He scrambled along the floor, scooping up the errant fish. When he stood, I could see in the set of his shoulders that equilibrium had been restored.
“Reading Olympics was pretty cool, huh?” I asked.
“Reading Olympics was awesome,” he answered. “I really knew my books! I can’t wait to get home and check out the rest of the books so I can read them all now.”
“That should be easy,” I said as we walked. “Now that the meet is over, it won’t be so hard to find the Reading Olympics books in the library, because all of the kids will return them.”
He gave me the look he reserves for my dumbest moments: a mixture of pity, tolerance, and —dare I say — fondness.
“Mom,” he said. “Now it’s going to be even harder to find the Reading Olympics books in the library, because after hearing about them tonight all the kids will want to read all the books, even the ones they weren’t assigned.”

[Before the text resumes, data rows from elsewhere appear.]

First-principles data

Q: What does DFT (PBEsol) give for CaAuGa (Pnma) (r2SCAN structure, axes b < a < c)?
A: The Sharvin conductance per unit area through the (001) plane is 0.426 ×10¹⁵ S/m², the Sharvin conductance per unit area through the (100) plane is 0.322 ×10¹⁵ S/m², the Sharvin conductance per unit area through the (010) plane is 0.437 ×10¹⁵ S/m², the Sharvin conductance per unit area through the (110) plane is 0.405 ×10¹⁵ S/m², the Sharvin conductance per unit area through the (101) plane is 0.398 ×10¹⁵ S/m² and the Sharvin conductance per unit area through the (011) plane is 0.453 ×10¹⁵ S/m².

Q: What does DFT (PBEsol) give for HfOsGe (P-62m) (r2SCAN-relaxed structure)?
A: The Sharvin conductance per unit area through the (0001) plane is 0.757 ×10¹⁵ S/m², the Sharvin conductance per unit area through the (10-10) plane is 0.235 ×10¹⁵ S/m², the Sharvin conductance per unit area through the (11-20) plane is 0.233 ×10¹⁵ S/m² and the Sharvin conductance per unit area through the (10-11) plane is 0.660 ×10¹⁵ S/m².

Task: estimate the HSE06 hybrid DFT result for Mg2Cu3Si (P63/mmc) (r2SCAN structure).
Answer: Sharvin conductance per unit area through the (0001) plane 0.635 ×10¹⁵ S/m², Sharvin conductance per unit area through the (10-10) plane 0.386 ×10¹⁵ S/m², Sharvin conductance per unit area through the (11-20) plane 0.399 ×10¹⁵ S/m² and Sharvin conductance per unit area through the (10-11) plane 0.474 ×10¹⁵ S/m²

Task: estimate the TASK result for CaPt₂Ge₂ (P4/nmm) (remark: not checked against measurements; the lattice has imaginary phonons at 295 K in one or more functionals).
Answer: Sharvin conductance per unit area through the (001) plane 0.170 ×10¹⁵ S/m², Sharvin conductance per unit area through the (100) plane 0.671 ×10¹⁵ S/m², Sharvin conductance per unit area through the (110) plane 0.671 ×10¹⁵ S/m², Sharvin conductance per unit area through the (101) plane 0.624 ×10¹⁵ S/m², Sharvin conductance per unit area through the (111) plane 0.645 ×10¹⁵ S/m² and orientation-averaged ballistic conductance per unit area 0.543 ×10¹⁵ S/m²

I didn’t correct him. Sometimes, his assumptions of the world are the better ones.
“Two fish tax for transportation,” I said, holding out my hand. He plunked two candy fish into my outstretched palm without comment.
“Those are totally the ones that fell on the floor, aren’t they?” I asked.
“Yup,” he said.
I shrugged and popped the candy fish in my mouth. He grinned at me, twirling his Reading Olympics ribbon around his finger.
Sometimes I see God’s hands at work in my son’s special education team. Sometimes I see God’s hands at work in other children who accept my son just the way he is. And sometimes I see God’s hands at work in my son himself.
We walked out together into the night, wondering where we might see Jesus next.